Spring’s most lived-in makeup trend is bringing new meaning to beauty sleep. The slept-in smoky eye is your smudgiest answer to smoked-out shadows and tightlining. The opposite of pristinely blended red carpet lids and a nod to TikTok’s fascination with finger eyeliner, it’s slightly soft goth, intensely grunge, and decidedly effortless. Meet 2023’s update on the classic smoky eye.
“Slept-in smoky eyes are grungy and imperfect,” says Donni Davy, Euphoria’s head makeup artist and Half-Magic Beauty cofounder. “That’s what makes it cool. It’s unapologetic and a little scary.” According to Davy, it’s part of our renewed obsession with makeup that’s more expressive and moody, two categories that go perfectly with this trend. “It’s refreshing to try a different approach to your makeup,” she says. “To think, ‘How can I make this look weirder and less perfect?’”
Where You’ve Seen It
You’ve already seen the ‘90s precursor to this makeup trend on Kate Moss. “She’s the queen of this look,” says celebrity makeup artist Kirin Bhatty. Bhatty’s current icons of slept-in smoky perfection are Deepica Padukone, Emma Chamberlain, and Gemma Chan. “They really rock it,” she says.
For Davy, few do it better than Maeve Wiley on Sex Education. Played by actress Emma Mackey, she navigates the screen in makeup that “always looks grungy and real, like she did it in less than a minute—or maybe even slept in it.”
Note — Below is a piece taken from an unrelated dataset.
Computed values

When MoCr2Si6 [C222] is calculated with r2SCAN meta-GGA, the rms displacement along one axis at 298 K (Mo) is 0.044 Å, the rms displacement along one axis at 298 K (Cr) is 0.050 Å and the rms displacement along one axis at 298 K (Si) is 0.061 Å. We ran r2SCAN+U on rhombohedral molybdenum trifluoride (MoF$_{3}$) [R-3c] and found that its rms displacement along one axis at 298 K (Mo) is 0.102 Å and its rms displacement along one axis at 298 K (F) is 0.135 Å. We ran r2SCAN meta-GGA on hexagonal La$_{3}$(TeO$_{6}$)(BO$_{3}$) [P6$_{3}$] and found that its rms displacement along one axis at 298 K (La) is 0.071 Å, its rms displacement along one axis at 298 K (B) is 0.077 Å, its rms displacement along one axis at 298 K (Te) is 0.062 Å and its rms displacement along one axis at 298 K (O) is 0.093 Å. We ran r2SCAN meta-GGA on monoclinic Zn$_{2}$Sn$_{2}$AsP$_{3}$ [C2] and found that its rms displacement along one axis at 298 K (Zn) is 0.103 Å, its rms displacement along one axis at 298 K (Sn) is 0.090 Å, its rms displacement along one axis at 298 K (As) is 0.090 Å and its rms displacement along one axis at 298 K (P) is 0.089 Å. When RbP4N7 [Pnma] is calculated with r2SCAN meta-GGA, the rms displacement along one axis at 298 K (Rb) is 0.101 Å, the rms displacement along one axis at 298 K (P) is 0.054 Å and the rms displacement along one axis at 298 K (N) is 0.073 Å. We ran r2SCAN meta-GGA on monoclinic vanadium tetraphosphide (VP$_{4}$) [C2/c] and found that its rms displacement along one axis at 298 K (V) is 0.069 Å and its rms displacement along one axis at 298 K (P) is 0.072 Å. We ran r2SCAN meta-GGA on Ba2Ca(BO3)2 [C2/m] and found that its rms displacement along one axis at 298 K (Ba) is 0.091 Å, its rms displacement along one axis at 298 K (Ca) is 0.080 Å, its rms displacement along one axis at 298 K (B) is 0.081 Å and its rms displacement along one axis at 298 K (O) is 0.102 Å. We ran r2SCAN meta-GGA on half-Heusler MgCuBi and found that its rms displacement along one axis at 298 K (Mg) is 0.115 Å, its rms displacement along one axis at 298 K (Cu) is 0.105 Å and its rms displacement along one axis at 298 K (Bi) is 0.089 Å. When hexagonal Ba$_{3}$GdRe$_{2}$O$_{9}$ [P6$_{3}$/mmc] is calculated with r2SCAN meta-GGA, the rms displacement along one axis at 298 K (Ba) is 0.094 Å, the rms displacement along one axis at 298 K (Gd) is 0.061 Å, the rms displacement along one axis at 298 K (Re) is 0.058 Å and the rms displacement along one axis at 298 K (O) is 0.107 Å. When cubic lithium bismuthide is calculated with r2SCAN meta-GGA, the rms displacement along one axis at 298 K (Li) is 0.178 Å and the rms displacement along one axis at 298 K (Bi) is 0.115 Å. When kesterite Cu$_{2}$BeSnSe$_{4}$ is calculated with r2SCAN meta-GGA, the rms displacement along one axis at 298 K (Cu) is 0.126 Å, the rms displacement along one axis at 298 K (Be) is 0.107 Å, the rms displacement along one axis at 298 K (Sn) is 0.094 Å and the rms displacement along one axis at 298 K (Se) is 0.095 Å. When perovskite calcium manganite [Pnma] is calculated with r2SCAN+U, the rms displacement along one axis at 298 K (Ca) is 0.075 Å, the rms displacement along one axis at 298 K (Mn) is 0.051 Å and the rms displacement along one axis at 298 K (O) is 0.074 Å.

Celebs, models, and influencers love the look, but you’ve also seen it all over TikTok, where it draws from several trends that emphasize deliberate messiness, like the bubbling indie sleaze revival which calls on party girls of the mid 2010’s like Cat Marnell, the Olsen twins, and Effie from Skins.
Who Does it Work for?
If you want to rock it, you can. “It’s one of the most iconic looks to keep in your arsenal,” says Bhatty.
Smoky lids often require a tweaked placement for anyone with hooded eyes, but Davy says the slept-in version was made for them. Her advice: As you outline your eyes, make sure to focus your eyeshadow more along your lower lash line, a technique that goes against all conventional smoky eye wisdom. “I know that sounds like it might look intense,” she says. “But that’s the point!”
How to Wear Slept-In Smoky Eyes
As imperfect and smudgy as they might be, there’s still a trick to keeping this trend from turning into raccoon eyes. “To make this flattering, line your lower waterline,” says Davy. It’s her favorite trick for instantly making smoky eyes look more lifted and snatched, a technique she refers to as “a bra for the eyes.”
From there, rely on the creamiest, most spreadable textures you can find to create your smoky base, tracing your upper and lower lash lines all the way around. “Embrace cream and liquid products,” says Bhatty, who swears by the Rem Beauty Midnight Shadows Lustrous Liquid Eyeshadow ($16) in Telescope, paired with Charlotte Tilbury’s Rock ‘N’ Kohl Eyeliner Pencil ($29) and Live Tinted’s Huestick ($24) in Legacy. Both Bhatty and Davy recommend getting in there with your fingers to gently blend and smudge your way to your desired level of slept-in messiness—no brushes required here. For more intentional smudging, Davy likes to bring the shadow at the outer corner of her eye outward toward her temples. Pull it all together with multiple coats of inky mascara. Bhatty’s favorite is Sisley-Paris’ So Curl ($78).
The rules are few, and there remains plenty of room to play. “Don’t necessarily use black eyeshadow,” says Davy. If the shade feels too harsh on you, swap it out for darker shades of blue, purple, green, or brown. Or, layer shimmering metallics over black for a softer, contrasting finish. Davy is partial to the buttery taupe shine of her Half Magic Beauty Eyeshadow ($12) in Wet Pebble, which she pats on with her tapered Pyramid Brush ($18). Of course, you could also use your fingers. That’s the beauty of the slept-in smoky eye: It’s an effortless makeup look you can actually be lazy about. Don’t sleep on it—or do.